Extract:
-- Opening Marker --
Act

jancurn/extract-metadata

  • Builds
  • latest 0.0.8 / 2018-02-09
  • Created 2018-02-08
  • Last modified 2018-02-09
  • grade 4

Description

A small efficient act that loads a web page, parses its HTML using Cheerio library and extracts the following meta-data from the <HEAD> tag, such as page title, description, author etc.


API

To run the act, send a HTTP POST request to:

https://api.apify.com/v2/acts/jancurn~extract-metadata/runs?token=<YOUR_API_TOKEN>

The POST payload will be passed as input for the act. For more information, read the docs.


Example input

Content type: application/json; charset=utf-8

{ "url": "https://www.apify.com/" }

Source code

Based on the apify/actor-node-basic Docker image (see docs).

const Apify = require('apify');
const request = require('request-promise');
const cheerio = require('cheerio');


Apify.main(async () => {
    // Get input of the act
    const input = await Apify.getValue('INPUT');
    if (!input || typeof(input.url) !== 'string') {
        throw new Error("Invalid input, it needs to contain 'url' field.");
    }
    
    // Load the web page and extract meta-data
    console.log(`Opening ${input.url}`);
    const html = await request(input.url);
    
    const $ = cheerio.load(html);
    
    const meta = {};
    $('head meta').each(function () {
        const name = $(this).attr('name');
        const content = $(this).attr('content');
        if (name) meta[name] = content ? content.trim() : null;
    });
    
    const result = {
        url: input.url,
        title: ($('head title').text() || '').trim(),
        meta,
    }

    // Show and save result
    console.log('Result:');
    console.dir(result);
    await Apify.setValue('OUTPUT', result);
});
-- Closing Marker --
Task objective:
Answer these questions about the extract-metadata page above.
(a) What is the version number of the latest build?
(b) What kind of HTTP request do you send to run the act?
(c) Which Docker image is the source code based on?

Data excerpts:
-- Opening Marker --
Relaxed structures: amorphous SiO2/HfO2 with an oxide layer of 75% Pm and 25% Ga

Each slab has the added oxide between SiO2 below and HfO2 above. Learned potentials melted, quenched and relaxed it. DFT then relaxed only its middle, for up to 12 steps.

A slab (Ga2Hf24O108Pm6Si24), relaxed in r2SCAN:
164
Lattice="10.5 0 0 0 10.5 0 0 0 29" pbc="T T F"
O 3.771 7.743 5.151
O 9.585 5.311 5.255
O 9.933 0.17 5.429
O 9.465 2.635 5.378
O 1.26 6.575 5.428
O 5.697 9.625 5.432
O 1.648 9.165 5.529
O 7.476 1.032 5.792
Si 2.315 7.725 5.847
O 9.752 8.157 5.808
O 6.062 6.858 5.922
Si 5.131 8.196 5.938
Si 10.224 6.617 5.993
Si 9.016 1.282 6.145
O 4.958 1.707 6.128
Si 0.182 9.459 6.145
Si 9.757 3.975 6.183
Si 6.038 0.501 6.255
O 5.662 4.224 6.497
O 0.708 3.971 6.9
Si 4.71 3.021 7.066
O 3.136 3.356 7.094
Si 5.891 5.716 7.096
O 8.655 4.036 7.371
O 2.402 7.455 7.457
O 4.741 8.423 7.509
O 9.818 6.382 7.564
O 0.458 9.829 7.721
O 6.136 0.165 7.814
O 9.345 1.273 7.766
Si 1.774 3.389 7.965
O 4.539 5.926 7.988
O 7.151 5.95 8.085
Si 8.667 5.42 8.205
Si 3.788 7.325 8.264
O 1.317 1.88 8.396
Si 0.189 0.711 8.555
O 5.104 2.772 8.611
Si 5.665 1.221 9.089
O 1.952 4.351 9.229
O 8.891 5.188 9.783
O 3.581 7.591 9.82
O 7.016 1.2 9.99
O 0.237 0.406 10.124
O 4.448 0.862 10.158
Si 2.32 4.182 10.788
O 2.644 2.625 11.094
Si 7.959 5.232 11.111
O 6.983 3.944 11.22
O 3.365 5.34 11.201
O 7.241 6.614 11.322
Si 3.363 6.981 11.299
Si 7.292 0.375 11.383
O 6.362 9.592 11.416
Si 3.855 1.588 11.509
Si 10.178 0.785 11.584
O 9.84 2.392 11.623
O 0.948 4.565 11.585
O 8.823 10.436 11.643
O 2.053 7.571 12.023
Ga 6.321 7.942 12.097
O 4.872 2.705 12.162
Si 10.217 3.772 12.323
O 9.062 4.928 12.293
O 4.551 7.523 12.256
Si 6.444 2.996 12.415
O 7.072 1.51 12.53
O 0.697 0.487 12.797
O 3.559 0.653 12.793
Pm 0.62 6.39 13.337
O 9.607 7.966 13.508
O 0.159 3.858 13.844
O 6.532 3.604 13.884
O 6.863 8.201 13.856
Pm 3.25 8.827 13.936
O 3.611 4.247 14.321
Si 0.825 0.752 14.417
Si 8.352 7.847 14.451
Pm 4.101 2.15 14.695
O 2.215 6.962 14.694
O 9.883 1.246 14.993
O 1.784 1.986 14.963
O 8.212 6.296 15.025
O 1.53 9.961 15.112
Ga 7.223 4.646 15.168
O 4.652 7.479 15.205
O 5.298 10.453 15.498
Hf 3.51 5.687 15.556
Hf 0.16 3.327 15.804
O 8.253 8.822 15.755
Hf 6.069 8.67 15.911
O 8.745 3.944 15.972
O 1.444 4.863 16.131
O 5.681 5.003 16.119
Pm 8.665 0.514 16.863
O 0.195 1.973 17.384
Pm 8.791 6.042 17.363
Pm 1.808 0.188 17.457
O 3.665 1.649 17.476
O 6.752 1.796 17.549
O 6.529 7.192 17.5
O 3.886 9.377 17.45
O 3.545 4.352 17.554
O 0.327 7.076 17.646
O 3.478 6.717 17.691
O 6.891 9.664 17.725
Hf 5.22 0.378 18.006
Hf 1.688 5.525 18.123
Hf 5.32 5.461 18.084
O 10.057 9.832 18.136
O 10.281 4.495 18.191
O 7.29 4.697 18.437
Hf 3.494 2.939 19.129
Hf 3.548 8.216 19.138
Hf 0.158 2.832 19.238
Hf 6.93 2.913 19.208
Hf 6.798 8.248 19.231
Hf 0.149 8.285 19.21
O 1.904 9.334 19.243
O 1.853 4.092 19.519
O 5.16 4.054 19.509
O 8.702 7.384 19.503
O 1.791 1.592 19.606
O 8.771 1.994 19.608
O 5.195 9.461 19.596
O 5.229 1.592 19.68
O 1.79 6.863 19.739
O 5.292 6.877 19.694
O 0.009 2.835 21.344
-- Closing Marker --
-- Opening Marker --
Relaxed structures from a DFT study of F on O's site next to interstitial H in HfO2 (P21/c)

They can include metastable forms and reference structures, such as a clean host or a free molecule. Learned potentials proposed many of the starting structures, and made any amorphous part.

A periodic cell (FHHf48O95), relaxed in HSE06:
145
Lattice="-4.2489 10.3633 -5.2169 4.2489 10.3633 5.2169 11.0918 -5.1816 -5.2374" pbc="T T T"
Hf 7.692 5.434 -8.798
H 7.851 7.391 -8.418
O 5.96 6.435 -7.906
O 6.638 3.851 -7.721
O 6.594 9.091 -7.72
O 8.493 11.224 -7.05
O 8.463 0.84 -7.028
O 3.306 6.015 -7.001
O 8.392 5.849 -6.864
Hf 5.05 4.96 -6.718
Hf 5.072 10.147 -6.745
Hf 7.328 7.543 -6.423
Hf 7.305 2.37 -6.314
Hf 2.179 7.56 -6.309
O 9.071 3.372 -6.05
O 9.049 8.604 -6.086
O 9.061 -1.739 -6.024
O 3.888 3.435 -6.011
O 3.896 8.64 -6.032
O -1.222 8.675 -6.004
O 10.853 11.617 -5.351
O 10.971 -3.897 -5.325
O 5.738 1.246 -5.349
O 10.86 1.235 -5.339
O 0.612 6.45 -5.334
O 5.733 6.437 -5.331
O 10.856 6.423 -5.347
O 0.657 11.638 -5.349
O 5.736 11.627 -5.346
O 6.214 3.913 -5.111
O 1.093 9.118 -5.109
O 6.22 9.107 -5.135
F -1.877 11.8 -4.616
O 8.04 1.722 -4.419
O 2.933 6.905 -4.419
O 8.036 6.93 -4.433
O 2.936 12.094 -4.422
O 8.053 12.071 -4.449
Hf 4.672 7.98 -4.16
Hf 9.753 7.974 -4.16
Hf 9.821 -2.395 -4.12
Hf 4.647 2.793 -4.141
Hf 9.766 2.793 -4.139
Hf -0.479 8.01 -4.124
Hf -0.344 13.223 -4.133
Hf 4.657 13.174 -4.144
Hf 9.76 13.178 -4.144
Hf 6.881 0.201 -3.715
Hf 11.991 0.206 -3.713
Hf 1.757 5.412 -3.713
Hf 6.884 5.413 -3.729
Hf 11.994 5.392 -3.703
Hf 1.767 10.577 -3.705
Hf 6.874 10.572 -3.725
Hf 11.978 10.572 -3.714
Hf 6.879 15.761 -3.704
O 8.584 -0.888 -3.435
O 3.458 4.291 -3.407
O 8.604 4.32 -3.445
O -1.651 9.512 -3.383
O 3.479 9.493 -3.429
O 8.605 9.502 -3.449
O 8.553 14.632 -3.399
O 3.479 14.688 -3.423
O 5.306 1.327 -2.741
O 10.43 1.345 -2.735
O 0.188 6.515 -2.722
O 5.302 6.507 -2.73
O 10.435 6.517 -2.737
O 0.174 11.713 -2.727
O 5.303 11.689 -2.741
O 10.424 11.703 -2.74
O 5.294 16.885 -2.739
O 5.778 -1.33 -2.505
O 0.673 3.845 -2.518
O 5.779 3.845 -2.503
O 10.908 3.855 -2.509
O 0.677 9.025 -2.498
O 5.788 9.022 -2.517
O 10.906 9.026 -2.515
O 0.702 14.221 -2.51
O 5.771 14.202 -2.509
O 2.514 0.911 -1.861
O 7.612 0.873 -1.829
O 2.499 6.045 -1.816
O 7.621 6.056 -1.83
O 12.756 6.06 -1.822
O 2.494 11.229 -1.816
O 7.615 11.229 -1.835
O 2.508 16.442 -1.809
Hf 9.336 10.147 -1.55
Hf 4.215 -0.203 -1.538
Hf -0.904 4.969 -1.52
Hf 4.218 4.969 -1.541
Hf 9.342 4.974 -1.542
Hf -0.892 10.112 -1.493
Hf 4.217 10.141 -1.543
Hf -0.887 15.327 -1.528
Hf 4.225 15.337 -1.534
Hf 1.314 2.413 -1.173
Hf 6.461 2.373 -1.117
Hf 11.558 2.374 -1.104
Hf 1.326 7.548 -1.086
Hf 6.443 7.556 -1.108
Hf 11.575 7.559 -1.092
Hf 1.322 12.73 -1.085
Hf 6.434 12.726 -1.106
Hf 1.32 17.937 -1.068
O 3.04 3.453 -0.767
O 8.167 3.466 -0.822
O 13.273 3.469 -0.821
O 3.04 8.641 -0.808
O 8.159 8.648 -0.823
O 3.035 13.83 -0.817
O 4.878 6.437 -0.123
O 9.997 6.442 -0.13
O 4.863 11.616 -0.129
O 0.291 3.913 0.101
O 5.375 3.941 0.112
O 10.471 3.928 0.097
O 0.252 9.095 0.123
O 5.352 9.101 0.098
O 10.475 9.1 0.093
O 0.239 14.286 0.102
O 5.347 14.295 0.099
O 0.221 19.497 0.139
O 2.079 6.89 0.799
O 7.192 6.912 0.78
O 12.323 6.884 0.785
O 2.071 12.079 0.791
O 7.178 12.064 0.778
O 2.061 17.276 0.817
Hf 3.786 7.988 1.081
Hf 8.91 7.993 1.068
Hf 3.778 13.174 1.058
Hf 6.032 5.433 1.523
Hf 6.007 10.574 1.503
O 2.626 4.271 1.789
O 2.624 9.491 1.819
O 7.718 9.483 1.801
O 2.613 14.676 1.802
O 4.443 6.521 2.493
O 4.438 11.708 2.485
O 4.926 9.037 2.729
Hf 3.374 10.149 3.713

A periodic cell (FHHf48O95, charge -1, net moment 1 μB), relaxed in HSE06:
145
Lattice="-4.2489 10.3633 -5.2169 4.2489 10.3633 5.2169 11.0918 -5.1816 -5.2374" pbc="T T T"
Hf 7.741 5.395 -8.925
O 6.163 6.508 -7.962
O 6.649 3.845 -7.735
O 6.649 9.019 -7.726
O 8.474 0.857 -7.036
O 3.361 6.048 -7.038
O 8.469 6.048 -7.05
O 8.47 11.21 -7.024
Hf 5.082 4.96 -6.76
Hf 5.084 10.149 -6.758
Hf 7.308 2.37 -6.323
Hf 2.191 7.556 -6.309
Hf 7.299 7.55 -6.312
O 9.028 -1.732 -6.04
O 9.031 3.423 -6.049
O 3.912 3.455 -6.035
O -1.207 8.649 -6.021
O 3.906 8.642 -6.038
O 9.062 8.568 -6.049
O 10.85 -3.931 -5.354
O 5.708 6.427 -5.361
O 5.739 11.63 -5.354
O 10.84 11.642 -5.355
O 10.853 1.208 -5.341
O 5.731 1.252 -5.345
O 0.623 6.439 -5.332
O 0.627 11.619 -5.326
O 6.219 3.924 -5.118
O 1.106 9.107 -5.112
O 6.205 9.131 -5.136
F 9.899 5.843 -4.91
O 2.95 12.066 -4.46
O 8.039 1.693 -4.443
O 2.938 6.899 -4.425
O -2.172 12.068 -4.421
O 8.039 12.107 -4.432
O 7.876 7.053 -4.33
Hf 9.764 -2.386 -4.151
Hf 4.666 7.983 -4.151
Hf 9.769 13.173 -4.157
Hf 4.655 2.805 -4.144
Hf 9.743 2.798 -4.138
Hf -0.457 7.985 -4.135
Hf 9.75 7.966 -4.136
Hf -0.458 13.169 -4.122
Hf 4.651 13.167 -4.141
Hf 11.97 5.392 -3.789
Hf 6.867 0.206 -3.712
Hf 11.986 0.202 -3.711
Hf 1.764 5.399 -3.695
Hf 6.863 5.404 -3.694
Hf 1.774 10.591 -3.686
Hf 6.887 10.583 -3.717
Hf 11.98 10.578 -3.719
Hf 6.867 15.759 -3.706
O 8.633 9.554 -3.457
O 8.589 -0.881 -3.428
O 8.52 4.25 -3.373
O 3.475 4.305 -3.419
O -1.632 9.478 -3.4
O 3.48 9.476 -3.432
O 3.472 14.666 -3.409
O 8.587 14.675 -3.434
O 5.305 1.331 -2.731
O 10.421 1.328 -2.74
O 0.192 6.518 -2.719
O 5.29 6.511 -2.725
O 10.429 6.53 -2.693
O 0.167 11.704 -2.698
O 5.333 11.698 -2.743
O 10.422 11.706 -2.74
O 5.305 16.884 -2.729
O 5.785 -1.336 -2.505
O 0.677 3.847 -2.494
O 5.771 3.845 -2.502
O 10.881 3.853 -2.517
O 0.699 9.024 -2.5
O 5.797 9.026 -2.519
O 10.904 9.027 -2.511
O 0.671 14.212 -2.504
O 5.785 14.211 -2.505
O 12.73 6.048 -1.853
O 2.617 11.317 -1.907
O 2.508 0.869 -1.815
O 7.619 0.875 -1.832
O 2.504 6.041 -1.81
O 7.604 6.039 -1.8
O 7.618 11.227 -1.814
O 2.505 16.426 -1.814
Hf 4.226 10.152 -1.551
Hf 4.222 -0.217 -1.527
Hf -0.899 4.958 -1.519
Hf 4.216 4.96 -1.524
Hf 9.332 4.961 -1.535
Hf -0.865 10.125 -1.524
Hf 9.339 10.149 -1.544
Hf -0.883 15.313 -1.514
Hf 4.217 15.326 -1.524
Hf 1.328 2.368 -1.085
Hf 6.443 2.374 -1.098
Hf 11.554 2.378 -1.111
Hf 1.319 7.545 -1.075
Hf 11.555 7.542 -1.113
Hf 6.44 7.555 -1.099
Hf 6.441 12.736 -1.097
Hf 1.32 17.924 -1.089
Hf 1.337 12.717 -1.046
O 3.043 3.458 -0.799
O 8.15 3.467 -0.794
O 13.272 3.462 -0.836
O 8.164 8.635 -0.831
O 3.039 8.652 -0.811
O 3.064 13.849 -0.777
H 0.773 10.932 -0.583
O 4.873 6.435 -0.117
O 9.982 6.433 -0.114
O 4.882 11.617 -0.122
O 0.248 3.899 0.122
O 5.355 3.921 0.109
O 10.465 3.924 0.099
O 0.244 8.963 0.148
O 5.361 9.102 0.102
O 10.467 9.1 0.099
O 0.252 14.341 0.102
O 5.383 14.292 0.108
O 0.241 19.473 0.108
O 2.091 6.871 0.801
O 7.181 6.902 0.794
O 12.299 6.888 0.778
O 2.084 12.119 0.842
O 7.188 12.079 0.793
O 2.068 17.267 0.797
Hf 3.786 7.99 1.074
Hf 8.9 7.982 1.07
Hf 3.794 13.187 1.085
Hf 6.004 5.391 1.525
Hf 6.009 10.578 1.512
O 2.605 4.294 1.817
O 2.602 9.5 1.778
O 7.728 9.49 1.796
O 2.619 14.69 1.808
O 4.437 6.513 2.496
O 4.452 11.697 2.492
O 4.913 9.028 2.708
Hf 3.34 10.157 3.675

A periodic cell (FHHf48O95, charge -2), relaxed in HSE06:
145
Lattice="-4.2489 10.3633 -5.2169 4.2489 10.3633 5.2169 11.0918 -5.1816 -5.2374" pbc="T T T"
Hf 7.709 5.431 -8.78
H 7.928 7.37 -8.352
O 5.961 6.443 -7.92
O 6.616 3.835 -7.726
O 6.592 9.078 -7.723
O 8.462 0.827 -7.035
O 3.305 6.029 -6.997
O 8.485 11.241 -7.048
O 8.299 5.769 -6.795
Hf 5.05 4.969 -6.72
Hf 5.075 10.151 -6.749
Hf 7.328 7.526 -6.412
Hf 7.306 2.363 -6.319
-- Closing Marker --
Task answer:
(a) 0.0.8
(b) A POST request
(c) apify/actor-node-basic